It is almost fall as I write this, and the days are getting shorter. We’ve even had a few frost alerts, which thankfully did not transpire. It does have me starting to put away the summer items though, slowing the irrigation system, and harvesting like a crazy person. We are on a short leash when it comes to the warm weather, and it is time to consider saving some of my favorite plants.

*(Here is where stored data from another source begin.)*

Ta2NbMo13 (P4/mmm); r2SCAN; Hill-averaged shear modulus G_H 119.6 GPa; Hill-averaged Young's modulus 310.9 GPa; alloy formation enthalpy from the Pm-3m parent compounds Nb3Mo13 and Ta3Mo13 -0.183 meV atom⁻¹; isotropic Poisson ratio (VRH) 0.300; v_L (polycrystal) 6.156 km s⁻¹; polycrystalline transverse sound velocity 3.289 km s⁻¹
First-principles data

pristine surface of amorphous InGaZnO$_4$, O atom (bonded to Ru, and to Zn of the surface) of intact adsorbed RuO4, coverage 0.86 per nm² by PBEsol ΔSCF on r2SCAN+rVV10 geometries (remark: not checked against measurements; one small patch, and a learned potential made the glass; less sure, as electrons probably drifted into a level that the hole pulls down) => ΔE$_B$(O 1s) relative to Ru-bonded O in RuO$_4$ gas -2.59 eV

Simulation summary

r²SCAN run on CsCo2S2 (space group I4/mmm), (101) surface, 7.1 Å film finished: IP = 3.97 eV
r2SCAN+rVV10 run on tetragonal thallium monosulfide (100) surface (space group I4/mcm), 7.7 Å film finished: IP = 6.06 eV
r²SCAN run on ScBiS2, film, in (010) orientation,, about 7 Å thick ({11-20} on the underlying hexagonal axes), with La for the outermost Sc (remark: doubtful: the cells may differ in a second way, such as a distortion that only some of them made, so their differences needn't come from the stated change) finished: IP = 2.92 eV
LDA run on scandium bromide (ScBr3) (space group R-3), two-dimensional structure, 4 layers finished: IP = 7.49 eV
PBEsol run on Ba2HfO4 (001) surface (space group I4/mmm), 6.7 Å film finished: IP = 3.76 eV
r2SCAN+rVV10 run on Zr3S2Se4, neutral Zr vacancy defect (Vac(Zr)) (next to 4 S and 2 Se) in a sheet, 27-atom cell (remark: doubtful) finished: IP = 6.44 eV
HSE12+SOC run on SnGe2 (space group I-4m2), (100) surface, 6.3 Å film, hydrogen-capped (remark: doubtful: this k-mesh is coarse for a metal) finished: IP = 4.93 eV
r²SCAN run on ScSb3Se4Te2 (space group Cm), two-dimensional structure, 1 layer (remark: doubtful) finished: IP = 5.81 eV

Old sheets and drop cloths stand at the ready. The fountain has been drained and covered. The kitchen is filled with the hum of the dehydrator. The food sealer is hot with effort. It must mean it is the end of the growing season, or is it? There are some winter food plants that can keep feeding your family when grown indoors, while some of the plants outside can be brought into the warmth of the home.
Using Grow Lights
I like to keep a basil plant inside, so I already have one lounging under the plant lights. It seems to have adjusted nicely and is already sending out new leaves to flavor and scent my dishes. In fact, I will have to keep an eye on it, lest it flowers and stops leaf production. Next to it is a miniature pomegranate plant, which spent spring and summer outside but is already indoors due to cool night temperatures. The Meyer lemon has also been brought inside and is doing nicely under its LED grow lights.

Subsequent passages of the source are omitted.